Modification History¶
Subsample reads for R1 and R2 using seqtk¶
READS=2000000
for dir in /path/to/your/clearn/data/dir/from/illumiprocesser/*;
do
RAND=$RANDOM;
echo $RAND;
for file in $dir/split-adapter-quality-trimmed/*-READ[1-2]*;
do
echo $file;
seqtk sample -s $RAND $file $READS | gzip > $file:t:r:r.SUBSAMPLE.fastq.gz
done;
done
Download data for multiple files from NCBI SRA¶
First, create a list of SRRs in a file, sra-records.txt, that looks something like:
SRR453553
SRR453556
SRR453559
SRR453277
SRR453409
SRR453550
SRR452995
SRR453269
SRR453270
SRR453274
SRR453263
Be sure to use fasterq-dump, it’s actually fast. It will use 6 threads by default:
for record in `cat sra-records.txt`;
do
echo $record;
fastq-dump $record;
done
Zip or unzip many files in parallel¶
Make sure you have GNU Parallel installed. Then:
# to GZIP files
# navigate to the directory containing the files
cd /my/dir/with/files
parallel gzip ::: *
# to GUNZIP files
# navigate to the directory containing the files
cd /my/dir/with/files
parallel gunzip ::: *
The same can be applied to many tar.gz files in a directory by replacing gzip or gunzip with tar -cf or tar -zf or tar -jf.

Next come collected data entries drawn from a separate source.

Relaxed crystal structures

BeSiN2 (P212121), relaxed in r2SCAN:
{"group": "P2_12_12_1", "cell": {"a": 5.717, "b": 4.964, "c": 4.876}, "sites": [["Si", "4a", 0.1308, 0.0855, 0.1686], ["Be", "4a", 0.8649, 0.9116, 0.825], ["N", "4a", 0.1302, 0.4071, 0.3007], ["N", "4a", 0.8627, 0.5905, 0.6913]]}

BeSiN2 (I-42d), relaxed in r2SCAN:
{"group": "I-42d", "cell": {"a": 6.952, "c": 5.714}, "sites": [["Si", "8d", 0.0781, 0.25, 0.125], ["Be", "8d", 0.4271, 0.25, 0.125], ["N", "16e", 0.2453, 0.062, 0.1252]]}

BeSiN2 (Pca21), relaxed in r2SCAN:
{"group": "Pca2_1", "cell": {"a": 4.884, "b": 4.971, "c": 5.688}, "sites": [["Si", "4a", 0.1693, 0.8326, 0.131], ["Be", "4a", 0.8239, 0.664, 0.8648], ["N", "4a", 0.3106, 0.1524, 0.1326], ["N", "4a", 0.6998, 0.3432, 0.8669]]}
Relaxed structures: CoNi3Si4

The amount of Al in CoNi3Si4 was varied, by putting it in place of one Si atom (next to 1 Co, 6 Ni and 6 Si) in cells of 32, 16 and 8 atoms. In each cell the atoms and the lattice relaxed.

Al substituting for Si (next to 1 Co, 6 Ni and 6 Si) in CoNi3Si4 (R3), 6.25% Al, relaxed in PBE:
{"group": "R3", "cell": {"a": 12.69, "c": 7.796}, "sites": [["Al", "3a", 0, 0, 0.8483], ["Co", "3a", 0, 0, 0.1571], ["Co", "9b", 0.1673, 0.8324, 0.4825], ["Ni", "9b", 0.0493, 0.7003, 0.9502], ["Ni", "9b", 0.0525, 0.2062, 0.9546], ["Ni", "9b", 0.1338, 0.0162, 0.6101], ["Ni", "9b", 0.1505, 0.449, 0.9503], ["Si", "9b", 0.0205, 0.8839, 0.3825], ["Si", "9b", 0.0212, 0.3858, 0.3843], ["Si", "9b", 0.0327, 0.8155, 0.7178], ["Si", "9b", 0.1661, 0.8319, 0.1828], ["Si", "9b", 0.1881, 0.7177, 0.7164]]}

Al substituting for Si (next to 1 Co, 6 Ni and 6 Si) in CoNi3Si4 (R3), 12.5% Al, relaxed in PBE:
{"group": "R3", "cell": {"a": 6.334, "c": 15.712}, "sites": [["Al", "3a", 0, 0, 0.576], ["Co", "3a", 0, 0, 0.4208], ["Co", "3a", 0, 0, 0.9258], ["Ni", "9b", 0.024, 0.2553, 0.1899], ["Ni", "9b", 0.0331, 0.2678, 0.6949], ["Si", "3a", 0, 0, 0.0745], ["Si", "9b", 0.0996, 0.7024, 0.9739], ["Si", "9b", 0.1033, 0.7124, 0.4756]]}

Al substituting for Si (next to 1 Co, 6 Ni and 6 Si) in CoNi3Si4 (R3), 25% Al, relaxed in PBE:
{"group": "R3", "cell": {"a": 6.328, "c": 7.936}, "sites": [["Al", "3a", 0, 0, 0.8497], ["Co", "3a", 0, 0, 0.1563], ["Ni", "9b", 0.024, 0.7649, 0.6139], ["Si", "9b", 0.0998, 0.3915, 0.0508]]}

rsync a set of files or directories from a list, following symlinks¶
Create a text file (batch-1.txt) that contains the list of files/directories to sync, like
dir1
dir2
dir2
Then, in the directory containing the directories to sync, run:
rsync -avLP -e ssh `cat batch-1.txt` user@some.ip.addr.edu:/lustre1/brant/batch-1/